Step 1: Install the toolchain
pip install pandas openpyxl
openpyxl is the engine pandas uses for .xlsx I/O. Convert any legacy .xls files to .xlsx first.
Step 2: Create a folder of sample files
To make the example self-contained, generate three monthly files in a monthly_reports/ directory. Note the third file lists its columns in a different order — pd.concat will still align them by name:
import pandas as pd
from pathlib import Path
src = Path("monthly_reports")
src.mkdir(exist_ok=True)
pd.DataFrame({
"date": ["2024-01-31", "2024-01-31"],
"region": ["North", "South"],
"revenue": [1200.0, 980.0],
}).to_excel(src / "jan.xlsx", index=False)
pd.DataFrame({
"date": ["2024-02-29", "2024-02-29"],
"region": ["North", "West"],
"revenue": [1350.0, 720.0],
}).to_excel(src / "feb.xlsx", index=False)
# Same columns, different order
pd.DataFrame({
"revenue": [1410.0, 1010.0],
"region": ["East", "South"],
"date": ["2024-03-31", "2024-03-31"],
}).to_excel(src / "mar.xlsx", index=False)
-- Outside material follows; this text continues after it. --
Task: estimate the ML-r2SCAN+rVV10 result for La9Ga3Ge3Se14S7 (space group R-3m) (remark: without LO-TO splitting).
Answer: maximum zone-center phonon frequency (no LO-TO splitting) 331 cm^-1

Task: estimate the ML-r2SCAN+rVV10 result for tetragonal BaTiO3(100) covered by cubic AlAs(110) (remark: this method failed a lab check).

print("Created", len(list(src.glob('*.xlsx'))), "files")
Step 3: Find the files with glob
Path.glob("*.xlsx") lists matching files. Filter out Excel's lock files (their names start with ~$) so a workbook left open in Excel does not break the run:
files = sorted(f for f in src.glob("*.xlsx") if not f.name.startswith("~$"))
print([f.name for f in files])
Step 4: Read and concatenate
Read each file into a DataFrame, collect them in a list, then pd.concat with ignore_index=True to renumber the rows. Column alignment is by name, so mar.xlsx's reordered columns slot into place:
frames = []
for f in files:
df = pd.read_excel(f, engine="openpyxl")
if not df.empty:
frames.append(df)
combined = pd.concat(frames, ignore_index=True)
print(combined)
print("Combined shape:", combined.shape)
Step 5: Track which file each row came from
A consolidated table is far more useful when each row remembers its origin. Add a source_file column as you read:
frames = []
for f in files:
df = pd.read_excel(f, engine="openpyxl")
df["source_file"] = f.name # tag every row with its origin
frames.append(df)
combined = pd.concat(frames, ignore_index=True)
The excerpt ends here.